The same can be done for the storefront (website) index, here is an example:

oro_website_search:
    engine_parameters:
        index:
            prefix: '%website_search_engine_index_prefix%'
            body:
                settings:
                    "analysis":
                        "char_filter":
                            "cleanup_characters":
                                "type": "mapping"
                                "mappings":
                                    - "- => "
                                    - "— => "
                                    - "_ => "
                                    - ". => "
                                    - "/ => "
                                    - "\\\\ => "
                                    - ": => "
                                    - "; => "
                                    - "! => "
                                    - "' => "
                                    - "` => "
                                    - "\" => "
                        "filter":
                            "english_stop":
                                "type": "stop"
                                "stopwords": "_english_"
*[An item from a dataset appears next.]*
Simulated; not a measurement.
{"formula": "K2Hg3Sn2S8", "space_group": "Aea2", "property": "an insulator's quasiparticle gap, with spin–orbit coupling", "method": {"name": "G₀W₀ with spin–orbit coupling, starting from the crystal as relaxed in r²SCAN+rVV10", "program": "dft", "run_in": "G₀W₀ with spin–orbit coupling", "as_run": ["G₀W₀ from r²SCAN, by the DFT code, on the structure that r²SCAN+rVV10 relaxed in the DFT code, with the screening's full dependence on frequency and without phonons. Each band edge is then moved as spin–orbit coupling moves it in r²SCAN."], "by_quantity": ["band gap, least direct gap: G₀W₀ from r²SCAN, plus r²SCAN's shift by spin–orbit coupling"], "in_general": "One step of many-body perturbation theory corrects the band edges, usually r²SCAN's. With elements beyond Ni, each then moves as spin–orbit coupling moves it in r²SCAN. Excitons and phonons are left out. On 23 heavy-atom crystals it missed measured gaps by 0.2 eV on average and 0.9 at worst, mostly too wide. Beyond those, CsF's was 0.8 too narrow. Copper's filled d levels make gaps about 1 eV too narrow, probably partly because our basis is incomplete. The DFT code calculates the quasiparticle levels, and r²SCAN's with and without the coupling. Our own scripts extrapolate the first in plane waves and k-points, interpolate them onto the crystal's denser bands, and add the coupling's effect.", "caveats": ["No parameter was fitted to measurement, but r²SCAN is G₀W₀'s usual start here because it came nearest to measured gaps in tests, which may have included this crystal."]}, "notes": ["G₀W₀ from r²SCAN, by the DFT code, on the structure that r²SCAN+rVV10 relaxed in the DFT code, with the screening's full dependence on frequency and without phonons. Each band edge is then moved as spin–orbit coupling moves it in r²SCAN."], "caution": "Some of these results are doubtful; see the notes after them.", "structure": {"cell": {"a": 19.596, "b": 9.959, "c": 8.32}, "sites": [["K", "8b", 0.1203, 0.213, 0], ["Hg", "4a", 0, 0, 0.3497], ["Hg", "8b", 0.2448, 0.4648, 0.1837], ["Sn", "8b", 0.1315, 0.2188, 0.5017], ["S", "8b", 0.0275, 0.2308, 0.3432], ["S", "8b", 0.124, 0.0163, 0.6608], ["S", "8b", 0.1331, 0.4212, 0.6614], ["S", "8b", 0.2308, 0.2158, 0.343]], "relaxed_in": "r²SCAN+rVV10", "starting_structure": "a measured one from the Crystallography Open Database"}, "values": {"band_gap_by_G₀W₀_plus_r²SCAN's_shift_by_spin–orbit_coupling_in_eV": 2.5, "least_direct_gap_by_G₀W₀_plus_r²SCAN's_shift_by_spin–orbit_coupling_in_eV": 3.22, "excess_of_the_least_direct_gap_over_the_band_gap_by_G₀W₀_plus_r²SCAN's_shift_by_spin–orbit_coupling_in_eV": 0.73}, "notes_on_the_results": {"notes": ["Band gap in G₀W₀, with spin–orbit coupling: 2.50 eV, indirect, from the zone-boundary point k = (0, 1, 0) to Γ. The least direct gap is 3.22 eV, at Γ. Here k is in the reciprocal axes of the conventional cell. Without the coupling the band gap is 2.51 eV. The steps and the error that follow are of that gap.", "In r²SCAN without rVV10, G₀W₀'s two edge states lie 1.59 eV apart. With bare exact exchange in place of r²SCAN's exchange and correlation they would lie 7.5 eV apart, so screening takes back 5.0 eV. The quasiparticles' weights Z are 0.76 at the top and 0.80 at the bottom.", "Convergence: 9 k-points, with the screening and the empty bands cut off at 100 eV, give an unconverged 2.46 eV. Extrapolating the mesh, from 4 and 9 points, changes that by −0.02 eV. Extrapolating the basis, by runs with harder PAW files and cutoffs of up to 260 eV on a coarser mesh, and by a remainder that is fitted to higher cutoffs in small cells, changes it by +0.07 eV. An edge lies between the mesh's points, where the correction is interpolated. The numerical error is about ±0.07 eV, mostly from the basis."], "on_the_method": {"caveats": ["An edge lies between the mesh's points, where the correction is interpolated. The numerical error is about ±0.07 eV, mostly from the basis."], "uncertainty_of_the_calculation": {"band gap": "0.07 eV"}}}, "run_times": {"this_calculation": ["G₀W₀@r²SCAN quasiparticle energies with their ground state, 3 runs (30 atoms): from 38 s (2 k-points, 2,154 bands, 105 eV screening cutoff) to 97 s (4 k-points, 1,998 bands, 100 eV screening cutoff) on 16 vCPUs, summing to 3.1 min.", "G₀W₀@r²SCAN quasiparticle energies with their ground state, 3 runs (30 atoms): from 2.2 min (2 k-points, 4,077 bands, 165 eV screening cutoff) to 15 min (2 k-points, 7,899 bands, 260 eV screening cutoff) on 60 vCPUs, summing to 20 min.", "r²SCAN+rVV10 single point with band energies (30 atoms, 16 k-points, bands at 3 k-points): 60 s on 16 vCPUs (Intel Xeon).", "r²SCAN single point (30 atoms, 16 k-points): 30 s on 4 vCPUs (AMD EPYC).", "r²SCAN single point (30 atoms, 50 k-points): 20 s on 16 vCPUs (AMD EPYC).", "r²SCAN single point with band energies, 2 runs (30 atoms, 16 k-points): 35 s (bands at 8 k-points) and 71 s (bands at 35 k-points) on 16 vCPUs.", "r²SCAN+SOC single point with band energies (30 atoms, 16 k-points, with a search for the band edges over many further k-points): 1.8 min on 16 vCPUs (Intel Xeon).", "Together these used 22 vCPU-hours."]}}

                            "acme_stop":
                                "type": "stop"
                                "stopwords": [sea, acme, acmes, ocean, grain, sel]
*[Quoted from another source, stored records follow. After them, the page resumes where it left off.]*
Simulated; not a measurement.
{"formula": "LaPdGeP", "space_group": "P4/nmm", "property": "relaxed structure and formation energy", "method": {"name": "r²SCAN", "program": "dft", "known_error": "On compounds other than oxides and halides in our tests, it missed measured formation enthalpies by 0.06 eV per atom and volumes by 1.6% on average. Its competing phases and elements may have used any of our builds. Put on one zero, their energies agreed within 0.13 meV per atom in nine of ten, but about one magnetic run in fifty ended in another state."}, "notes": ["A learned potential took the relaxation's first steps, and DFT finished it. No distortion of lower symmetry was looked for, except any that an order of spins or orbitals brings, so the crystal may be unstable against one.", "The hull is built from a list of measured and predicted phases of these elements, in the same method. Most of those were relaxed by a learned potential and then loosely by DFT, which in a few left the potential's cell as it was.", "In our tests the cohesive energies of 22 transition metals missed by 0.4 eV per atom on average, and a compound carries its elements' errors in proportion.", "The states at the Fermi level are averaged over about 0.1 eV.", "Our list of phases has no other structure of this formula, so none was compared."], "values": {"formation_energy_eV_per_atom": -1.073, "energy_above_hull_meV_per_atom": 47, "cohesive_energy_eV_per_atom": 4.9, "band_gap_eV": 0.0, "states_at_fermi_level_per_eV_per_atom": 0.43, "unenhanced_sommerfeld_coefficient_mJ_per_K2_per_mol_of_atoms": 1.01, "density_g_per_cm3": 6.74, "volume_Å3_per_atom": 21.49, "magnetic_order": "none", "dimensions_of_bonding": 3, "is_polar": false, "nearest_neighbours_Å": {"Ge–P": 2.3, "Pd–Ge": 2.49, "La–P": 2.99}, "neighbours": {"La": "5 P (1 at 2.99 and 4 at 3.04 Å) and 4 Ge at 3.44 Å", "Pd": "4 Ge at 2.49 Å and 4 Pd at 2.98 Å", "Ge": "1 P at 2.30 Å, 4 Pd at 2.49 Å and 4 La at 3.44 Å", "P": "1 Ge at 2.30 Å and 5 La (1 at 2.99 and 4 at 3.04 Å) [PGeLa₅ octahedron, angles 79 to 101°]"}, "shortest_distances_of_other_pairs_Å": {"La–Pd": 3.69, "Ge–Ge": 3.99}, "lowest_mixture_of_other_formulas": [{"formula": "PdGe", "space_group": "Pnma", "share_of_atoms": 0.5, "formation_energy_eV_per_atom": -0.418, "structure_is_from": "the Materials Project"}, {"formula": "LaP", "space_group": "Fm-3m", "share_of_atoms": 0.5, "formation_energy_eV_per_atom": -1.823, "structure_is_from": "the Materials Project"}], "energy_above_that_mixture_meV_per_atom": 47}, "structure": {"origin_choice": 2, "cell": {"a": 4.221, "c": 9.65}, "sites": [["La", "2c", 0.25, 0.25, 0.3139], ["Pd", "2a", 0.75, 0.25, 0], ["Ge", "2c", 0.25, 0.25, 0.8628], ["P", "2c", 0.25, 0.25, 0.6241]], "relaxed_in": "r²SCAN", "before_relaxation": {"source": "a calculated one from the Alexandria database", "space_group": "P4/nmm", "origin_choice": 2, "cell": {"a": 4.225, "c": 9.682}, "sites": [["La", "2c", 0.25, 0.25, 0.3146], ["Pd", "2a", 0.75, 0.25, 0], ["Ge", "2c", 0.25, 0.25, 0.8598], ["P", "2c", 0.25, 0.25, 0.6207]]}}, "notes_on_the_results": {"notes": ["Through its 5 P, La shares edges with 8 La, and corners with 4 La (La–P–La 157°). That count leaves out Pd and Ge.", "The formation energy is relative to double hcp La, fcc Pd (ferromagnetic in r²SCAN, unlike the real metal; the moments lower that metal by about 10 meV per Pd atom), diamond Ge and black P (measured enthalpies usually start from red P or else from white P, which lies higher).", "No lower state came from starting with parallel or opposed spins."]}, "run_times": {"relaxation_and_ground_state": ["The learned potential PET-MAD, first guess at the structure, which DFT may not use (8 atoms): 14 s on 4 vCPUs (AMD EPYC).", "r²SCAN single point, 10 runs: from 8 s (8 atoms, 196 k-points, light settings) to 20 s (16 atoms, 98 k-points, spin-polarised, light settings) on 4 vCPUs, summing to 2.1 min.", "r²SCAN single point, 2 runs (16 atoms, spin-polarised, light settings): 11 s (100 k-points) and 11 s (108 k-points) on 16 vCPUs (AMD EPYC).", "r²SCAN relaxation (8 atoms, 256 k-points, 6 steps): 24 s on 4 vCPUs (AMD EPYC).", "r²SCAN single point with band energies (8 atoms, 256 k-points, bands at 144 k-points): 9 s on 16 vCPUs (AMD EPYC).", "Together these used 19 vCPU-minutes."]}}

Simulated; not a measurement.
{"formula": "Na2Pu2TiSe6", "space_group": "C2/m", "property": "magnetic ground state among collinear orders", "method": {"name": "r²SCAN+rVV10", "program": "dft", "known_error": "On compounds of Ce, Yb and the actinides in our tests, it told rightly whether a magnet has a net moment or is an antiferromagnet in 29 of 41, and gave moments to 30 of 43 that have no magnetic order."}, "notes": ["The moments are spins alone, and a site's is that within a sphere whose radius is about 0.4 of its atom's shortest bond.", "A label such as Se1 counts that element's sites, in the structure's order.", "The values with spin–orbit coupling rest on a further run, with no atom moved and the spins started along c. All the others leave it out. A small change in an actinide's spin doesn't show that the coupling matters little.", "The polarisation is averaged over about 0.1 eV.", "A partly filled 5f shell has several states in r²SCAN, and a calculation can end in one that is up to 0.1 eV per atom above the lowest, with another gap and another ranking of the magnetic orders.", "The moments on plutonium are the spins alone, without the orbital moment, which opposes the spin and is usually as large or larger. The real moments on plutonium, and their order, may be quite different, or they may vanish. With five 5f electrons plutonium's real moment is about 1 μB at most, and with six it is zero, so a larger spin here doesn't mean a larger real moment.", "r²SCAN+rVV10 can give a metal moments that are too large, or that the real one lacks, and can choose the wrong order."], "caution": "Some of these results are doubtful; see the notes after them.", "values": {"magnetic_order": "ferromagnetic", "kind_of_order_is_decided_in_this_method": false, "net_moment_μB_per_formula_unit": 10.0, "magnetisation_T": 0.4, "site_moments_μB": {"Pu": 4.75, "Ti": 0.22, "Se1": -0.06, "Se2": -0.06}, "spin_polarisation_at_fermi_level_percent": 100, "whole_band_gap_of_the_insulating_spin_eV": 1.6, "with_spin_orbit": {"sizes_of_spin_moments_μB": {"Pu": 4.54, "Ti": 0.3}, "net_spin_moment_μB_per_formula_unit": 9.7}, "without_it_on_the_same_k_points": {"sizes_of_spin_moments_μB": {"Pu": 4.75, "Ti": 0.22}, "net_spin_moment_μB_per_formula_unit": 10.0}, "list_of_orders": [{"order": "parallel spins", "energy_meV_per_magnetic_atom": 0}, {"order": "spins opposed in none of the Pu–Pu pairs at 4.00 Å, none at 4.07 Å, all at 7.17 Å and all at 7.20 Å", "energy_meV_per_magnetic_atom": 0.3}, {"order": "spins opposed in none of the Pu–Pu pairs at 4.00 Å, half at 4.07 Å, none at 7.17 Å and half at 7.20 Å", "energy_meV_per_magnetic_atom": 4.9}, {"order": "spins opposed in none of the Pu–Pu pairs at 4.00 Å, half at 4.07 Å, half at 7.17 Å and none at 7.20 Å", "energy_meV_per_magnetic_atom": 7.4}, {"order": "spins opposed in all of the Pu–Pu pairs at 4.00 Å, half at 4.07 Å, half at 7.17 Å and all at 7.20 Å", "energy_meV_per_magnetic_atom": 14.0}]}, "structure": {"cell": {"a": 7.099, "b": 11.981, "c": 7.198, "beta": 109.48}, "sites": [["Na", "4g", 0, 0.1729, 0], ["Pu", "4h", 0, 0.3332, 0.5], ["Ti", "2c", 0, 0, 0.5], ["Se", "4i", 0.2231, 0, 0.2778], ["Se", "8j", 0.2311, 0.1521, 0.7268]], "relaxed_in": "r²SCAN+rVV10", "starting_structure": "a calculated one from the Alexandria database"}, "ground_state": {"method": "r²SCAN+rVV10", "program": "dft", "energy_above_hull_meV_per_atom": 62}, "notes_on_the_results": {"notes": ["By their coarse meshes of k-points, the list's energies can be several meV off.", "The magnetic order is undecided, since the lowest states are too close to rank with confidence. One of them has opposed spins and no net moment, and the values are for another.", "This is the lowest state found from 13 collinear starts. The list's distances and energies, per Pu, are from rougher runs with fewer k-points, on the structure relaxed from parallel spins. With the full k-points, and relaxed only where that promised a gain, the best other state lies 0.2 meV per Pu higher. The list leaves out further states, from +7.5 up.", "It is a half-metal, with its gap in the minority spin. r²SCAN puts the filled 5f levels of plutonium too high and the empty ones too low, which can close a gap, and then makes its magnetic order and spin polarisation unreliable.", "The ground state's bands, in r²SCAN+rVV10, touch or overlap only slightly, and that functional can close a real gap.", "Spin–orbit coupling takes the ground state's density of states at the Fermi level from 0.04 to 0.10 per eV per atom."]}}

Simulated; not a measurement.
{"formula": "RuSbTe", "space_group": "P2_1/c", "property": "point defect", "of": {"defect": "As on Te's site"}, "method": {"name": "r²SCAN supercell at one k-point, searched from several starting structures in PBEsol, corrected for its size, and set against HSE06's band edges", "program": "VASP 6.6.1, with our DFT code for the band edges and the permittivity, and pydefect 0.10.1 for the correction", "known_error": "Twenty-four acceptors' levels were 0.26 eV from measured ones on average, and mostly too deep; formation energies were 0.5 eV off for Schottky and Frenkel pairs, nearly all in halides, and a like calculation of neutral oxygen vacancies was 0.8 eV off."}, "notes": ["Charges from +1 to −1 were calculated, in a supercell of 48 atoms whose images lie 9.8 Å apart. There, at one mean-value k-point, away from Γ, VASP relaxed eight defect structures with PBEsol, and then, with r²SCAN, the best at each charge that the defect held. A relaxation stops, often at its first step in the second functional, once it is predicted to gain under 4 meV more in the first or 8 meV in the second, and that gain is counted. One that runs out of steps may have up to 50 meV left. The size correction (after Kumagai and Oba) uses a static permittivity of 30 to 31 by axis.", "This method can miss carriers that trap themselves on low-spin Co in its oxides, so it may miss one on Ru here, and a shallow level may in truth be deep.", "Only the nearest neighbours are listed, so longer bonds may be left out."], "caution": "The crystal's structure or ground state is in some doubt; see the notes after the results.", "values": {"host_band_gap_eV": 1.07, "stable_charges": [0, -1], "transition_levels": [{"charges": "0/-1", "above_valence_band_eV": 0.01, "below_conduction_band_eV": 1.06, "kind": "shallow acceptor"}], "formation_energy_with_fermi_level_at_valence_band_top_eV": {"0": 0.92, "-1": 0.93}, "formation_energy_with_fermi_level_in_mid_gap_eV": 0.4, "growth_for_these_energies": {"favours_the_defect": "most", "chemical_potentials_from_elements_at_0_K_eV": {"As": -0.77, "Te": -0.65}, "in_equilibrium_with": ["solid RuSb₂ from the Materials Project", "solid RuAsTe from the Materials Project"]}}, "structure": {"cell": {"a": 6.648, "b": 6.565, "c": 6.712, "beta": 113.97}, "sites": [["Ru", "4e", 0.2233, 0.0003, 0.2062], ["Sb", "4e", 0.3591, 0.1396, 0.618], ["Te", "4e", 0.1538, 0.635, 0.3201]], "relaxed_in": "r²SCAN", "starting_structure": "a calculated one from the Materials Project"}, "ground_state": {"method": "r²SCAN", "program": "our DFT code", "energy_above_hull_meV_per_atom": 18, "magnetic_order": "none"}, "notes_on_the_results": {"notes": ["Aligned by the mean electrostatic potential, HSE06's valence-band top lies 0.30 eV below r²SCAN's, and its conduction-band bottom 0.07 eV above r²SCAN's, whose gap is 0.69 eV with the supercell's settings. These values leave out spin–orbit coupling, which hardly changes the ground state's gap. Unless it is said below, a deep level stays put while those edges move, so its depth changes by that edge's shift.", "The level (0/−1) is shallow: no deeper state of its hole was found by a search that began in PBEsol, and a hydrogen-like model with a calculated band mass of 0.72 free-electron masses binds it by roughly 0.011 eV.", "At a charge of −1, it has 3 Ru at 2.51 to 2.54 Å and 1 Sb at 2.79 Å, where Te had 3 Ru at 2.60 Å and 1 Sb at 2.91 Å.", "With the Fermi level less than 0.13 eV below the conduction-band bottom its energy is below zero, so it would form until it had pushed the Fermi level back.", "The remaining notes are on the crystal's structure and ground state.", "The crystal lies 18 meV per atom above another structure of this formula, one from our own calculations in space group P2_1/c too but with its atoms arranged differently.", "Without spin–orbit coupling, a narrow gap in r²SCAN of a compound of Sb, Te, Hg or Tl can be too wide as well as too narrow."]}, "run_times": {"this_property": ["Our DFT code, r²SCAN single point (12 atoms, 32 k-points): 10 s on 4 vCPUs (AMD EPYC).", "Our DFT code, HSE06 single point with band energies (12 atoms, 64 k-points, bands at 4 k-points): 3.8 min on 16 vCPUs (AMD EPYC).", "Our DFT code, HSE06 single point (12 atoms, 64 k-points): 2.6 min on 16 vCPUs (AMD EPYC).", "Our DFT code, r²SCAN single point with band energies (12 atoms, 72 k-points, bands at 4 k-points): 14 s on 4 vCPUs (AMD EPYC).", "Our DFT code, r²SCAN DFPT Γ-point phonons, permittivity and Born charges with their ground state (12 atoms, 96 k-points, further k-points of its own for the field's response): 2.8 min on 16 vCPUs (AMD EPYC).", "pydefect, finite-size charge corrections, 7 runs: 2 to 3 s each on 4 vCPUs (Intel Xeon), summing to 15 s.", "Its runs, timed or not, include those on the perfect crystal, and any on an element, but not those behind its hull of competing phases."]}}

                            "substring":
                                "type": "edgeNGram"
                                "min_gram": "1"
                                "max_gram": "100"
                            "acme_synonym":
                                "type": "synonym"
                                "synonyms":
                                    - "jurassic acme => ancient" # real synonyms are dumped from DB
                        "analyzer":
                            "fulltext_search_analyzer":
                                "filter":
                                    - "lowercase"
                                    - "acme_synonym"
                                    - "english_stop"
                                    - "acme_stop"
                                    - "unique"
                                "char_filter":
                                    - "cleanup_characters"
                                "tokenizer": "whitespace"
                            "fulltext_index_analyzer":
                                "filter":
                                    - "lowercase"
                                    - "acme_synonym"
                                    - "english_stop"
                                    - "acme_stop"
                                    - "substring"
                                    - "unique"
                                "char_filter":
                                    - "html_strip"
                                    - "cleanup_characters"
                                "tokenizer": "whitespace"